Coresets Meet EDCS: Algorithms for Matching and Vertex Cover on Massive Graphs

Aaron Bernstein
Cliff Stein
Sepehr Assadi
Proceedings of the Thirtieth Annual ACM-SIAM Symposium on Discrete Algorithms (SODA), SIAM (2019), pp. 1616-1635

Abstract

Maximum matching and minimum vertex cover are among the most fundamental graph optimization problems. Recently, randomized composable coresets were introduced as an effective technique for solving these problems in various models of computation on massive graphs. In this technique, one partitions the edges of an input graph randomly into multiple pieces, compresses each piece into a smaller subgraph, namely a coreset, and solves the problem on the union of these coresets to find the final solution. By designing small size randomized composable coresets, one can obtain efficient algorithms, in a black-box way, in multiple computational models including streaming, distributed communication, and the massively parallel computation (MPC) model.
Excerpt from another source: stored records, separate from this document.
Machine-learning estimates.

ML-r2SCAN meta-GGA run on tetragonal Cu₆La₅Ba (P4bm) finished: plasma frequency = 3.85 eV
ML-r2SCAN meta-GGA run on Mo3GaB3 (Cmcm) finished: plasma frequency = 3.90 eV
ML-r2SCAN meta-GGA run on cubic Pt₂Pr (Fd-3m) finished: plasma frequency = 3.46 eV
ML-r2SCAN meta-GGA run on monoclinic ZnAu₂Sr₂ (C2/m) finished: plasma frequency = 3.32 eV
ML-r2SCAN meta-GGA run on tetragonal InAgHf₂ (P4/mmm) finished: plasma frequency = 4.70 eV
ML-r2SCAN meta-GGA run on tetragonal NiZr₂ (I4/mcm) finished: plasma frequency = 3.10 eV
ML-r2SCAN meta-GGA run on orthorhombic Rh₂IrV₅Ta (Amm2) finished: plasma frequency = 3.03 eV
ML-r2SCAN meta-GGA run on orthorhombic AuNiMg₄Hf₂Ca₉ (Imm2) finished: plasma frequency = 2.14 eV
ML-r2SCAN meta-GGA run on Ca8Al4Ni9Ag3 (I4/mcm) finished: plasma frequency = 2.66 eV
ML-r2SCAN+rVV10 run on trigonal Hg₃Ag₂Zn₃Li₁₀Sb₈ (P3m1) finished: plasma frequency = 1.12 eV
ML-r2SCAN meta-GGA run on orthorhombic RhPtIrMg₈ (Immm) finished: plasma frequency = 4.98 eV
ML-r2SCAN meta-GGA run on Pt3CuAg2 (P-31m) finished: plasma frequency = 6.82 eV
ML-r2SCAN meta-GGA run on orthorhombic GaPdIrMg (Pmmm) finished: plasma frequency = 5.29 eV
ML-r2SCAN meta-GGA run on rhombohedral AgZn₂Nb₂Li₄ (R3m) finished: plasma frequency = 4.08 eV
ML-r2SCAN meta-GGA run on monoclinic ordered Ti₃Ga₁.₅Al₀.₅ (P2₁/m) finished: plasma frequency = 1.66 eV
ML-r2SCAN meta-GGA run on orthorhombic V₄AsN₂ (Cmcm) finished: plasma frequency = 2.49 eV
ML-r2SCAN, from the Fermi surface run on triclinic Ni₂Sc₃ (P-1) finished: mean plasma frequency = 2.03 eV
ML-r2SCAN meta-GGA run on La20Ga2Ir15Pd3 (Pmm2) finished: plasma frequency = 2.33 eV
ML-r2SCAN meta-GGA run on Y8Ga24Co3Ni (Cmmm) finished: plasma frequency = 2.99 eV
ML-r2SCAN+rVV10, from the Fermi surface run on Ba7Dy3O2 (P2) finished: mean plasma frequency = 1.12 eV
ML-r2SCAN meta-GGA run on orthorhombic Pt₆Pd₄₂Ti₈YCa₇ (Cmmm) finished: plasma frequency = 2.76 eV
ML-r2SCAN meta-GGA run on monoclinic NiFe₇Ti₅Hf₅ (Cm) finished: plasma frequency = 2.27 eV
ML-r2SCAN meta-GGA run on orthorhombic Al₂GaPd₅ (Pmma) finished: plasma frequency = 4.51 eV
ML-r2SCAN meta-GGA run on tetragonal BiMg₄Ba₂Te₄As (P-4m2) finished: plasma frequency = 3.03 eV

{"formula": "Ni30OTe24S5", "sg": "P1, #1", "xc": "ML-HSEsol", "predicted band gap [eV]": 0.00}
{"formula": "Cu3MoO6", "sg": "Pa-3, #205", "xc": "ML-hybrid DFT (HSE06)", "predicted band gap [eV]": 3.17}
{"formula": "Si2SnBN5", "sg": "Fd-3m", "xc": "ML-hybrid DFT (HSE06)", "predicted band gap [eV]": 3.61}
{"formula": "NbMo2N4", "sg": "P-31m, #162", "xc": "ML-hybrid DFT (HSE06)", "predicted band gap [eV]": 0.00}
{"formula": "Co2N2O7·2H2O", "sg": "P21/c, #14", "xc": "ML-hybrid DFT (HSE06)", "predicted band gap [eV]": 4.20}
{"formula": "Ba3W2O9", "sg": "R-3m, #166", "xc": "ML-hybrid DFT (HSE06)", "predicted band gap [eV]": 4.68}
{"formula": "BeIn2SiO6", "sg": "C2, #5", "xc": "ML-hybrid DFT (HSE06)", "predicted band gap [eV]": 4.03}
{"formula": "UHSeS", "sg": "R3m, #160", "xc": "ML-hybrid DFT (HSE06)", "predicted band gap [eV]": 1.76}
{"formula": "CsNbWO5F2", "sg": "R3m, #160", "xc": "ML-hybrid DFT (HSE06)", "predicted band gap [eV]": 4.24}
{"formula": "Sn6Bi3P", "sg": "F-43m, #216", "xc": "ML-hybrid DFT (HSE06)", "predicted band gap [eV]": 0.00}
{"formula": "FrLiPbS2", "sg": "P1, #1", "xc": "ML-hybrid DFT (HSE06)", "predicted band gap [eV]": 2.61}
{"formula": "(GeH6Cs3)(Ge3H2O5Cs5)·H2O", "sg": "P-1, #2", "xc": "ML-hybrid DFT (HSE06)", "predicted band gap [eV]": 3.84}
Crystal	Space group	Functional	Result
monoclinic Cs₁₈Br₁₉	P2/m	ML-HSE06	ε_∞ 2.48
Hg2SnSe4	P212121	ML-r²SCAN	ε_elec from r2SCAN 9.0
tetragonal ZnHgCd₂Se₄	I4̄2m	ML-r2SCAN and r2SCAN+rVV10	ε_∞ 7.67
MgZn6Cd2Hg15S24	P-1	ML-r2SCAN and r2SCAN+rVV10	ε_∞ 7.41
orthorhombic BiAlO₃	P2₁2₁2₁	ML-r²SCAN	ε_elec from r2SCAN 4.12
rhombohedral Zn₄HgS₅	R3m	ML-r²SCAN	ε_elec from r2SCAN 6.07
triclinic C₂₆H₂₂Cu₃N₈O₁₀	P1̄	ML-HSE06, on the structure from r2SCAN	ion-clamped dielectric constant from the HSE06 hybrid functional 2.91
triclinic Rb₂CuSr(CN)₆	P1	ML-HSE06	ε_∞ 2.44
orthorhombic Y₃GaO₇	Cmcm	ML-r²SCAN	ε_elec from r2SCAN 4.70
rhombohedral SrLaSbTe	R3m	ML-HSE06	ε_∞ 8.8
trigonal Sr₃SbH₈O₁₂	P3̄m1	ML-HSE06	ε_∞ 2.68
tetragonal Mg₂CdZnSe₄	I4̄2m	ML-r²SCAN	ε_elec from r2SCAN 5.19
monoclinic Tl₄Cu₃F₁₀	C2	ML-HSE06	ε_∞ 3.15
triclinic Ba₂GeF₆	P1̄	ML-r²SCAN	ε_∞ 2.59
perovskite SmInO₃	-	ML-r²SCAN	ε_∞ 4.39
orthorhombic Dy₃SbO₇	Cmcm	ML-HSE06	ε_∞ 3.79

Moreover, ScAl2CoO6 has an ML-estimated highest phonon frequency of 759 cm⁻¹.
Here, Mn₂Ru₂O₁₁ (R-3m, rhombohedral) has an ML-estimated highest Raman-active frequency of 983 cm-1.
ML-estimated highest zone-centre phonon frequency of Ba₃GeF₂ is 26.8 meV at RT.
LiSe₂Cl is associated with an ML-estimated highest optical phonon frequency of 360 cm⁻¹.
Na₁₀Fe₂Sb₄S₁₃    ML-estimated highest optical phonon frequency    382 cm⁻¹
Update: K₄LiMn₂BrF₁₄ ML-estimated highest phonon frequency is 625 cm-1.
The ML-estimated highest Γ-point phonon frequency of Nb₃.₈₃Ge₀.₁₇ is 257 cm⁻¹.
Keep in mind that the ML-estimated highest optical mode frequency of Ba₃PO₄F₃ is 1034 cm⁻¹.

A fitted model's guesses for possibly hypothetical materials (not simulated directly)

With ML-r2SCAN+rVV10 with HSE06 band edges, we obtain for the aluminum (100)/zinc gallium telluride (100) interface (remark: this method failed a lab check) an n-type Schottky barrier height of 0.94 eV. With ML-r2SCAN, we obtain for ScRhSn$_2$ (P2$_1$/m) a Drude plasma frequency of 3.45 eV.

Output of a DFT surrogate for known or invented materials (not simulated directly):

We ran ML-r2SCAN+rVV10 shifted to the HSE06 gap on K2Rb4Zr3I3Br15 (Pmmm) and found that its index of refraction n for 589 nm light is 2.0.
We ran ML-r2SCAN meta-GGA on tetragonal InPd3Mg2As4 (P-4m2, no. 115) and found that its imaginary dielectric function ε2 (interband only) at 1.5 eV is 16.
We ran ML-r2SCAN+rVV10 on Ge3Se2Cl3F17 (R-3m) and found that its predicted volume deformation potential of the minimum direct band gap is -0.3 eV.
We ran ML-r2SCAN+rVV10 shifted to the HSE06 gap on hexagonal AlMnY3Se7 (P-62c, no. 190) and found that its n∞ is 2.7.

We develop randomized composable coresets of size Oe(n) that for any constant ε > 0, give a (3/2 + ε)-approximation to matching and a (3 + ε)-approximation to vertex cover. Our coresets improve upon the previously best approximation ratio of O(1) for matching and O(log n) for vertex cover. Most notably, our result for matching goes beyond a 2-approximation, which is a natural barrier for maximum matching in many models of computation. Our coresets lead to improved algorithms for the simultaneous communication model with randomly partitioned input, the streaming model when the input arrives in a random order, and the MPC model with O~(n√n) memory per machine and only two MPC rounds. Furthermore, inspired by the recent work of Czumaj et al. (arXiv 2017), we study algorithms for matching and vertex cover in the MPC model with only Oe(n) memory per machine. Building on our coreset constructions, we develop parallel algorithms that give an O(1)-approximation to both matching and vertex cover in only O(log log n) MPC rounds and O~(n) memory per machine. We further improve the approximation ratio of our matching algorithm to (1 + ε) for any constant ε > 0. Our results settle multiple open questions posed by Czumaj et al. A key technical ingredient of our paper is a novel application of edge degree constrained subgraphs (EDCS) that were previously introduced in the context of maintaining matchings in dynamic graphs. At the heart of our proofs are new structural properties of EDCS that identify these subgraphs as sparse certificates for large matchings and small vertex covers which are quite robust to sampling and composition.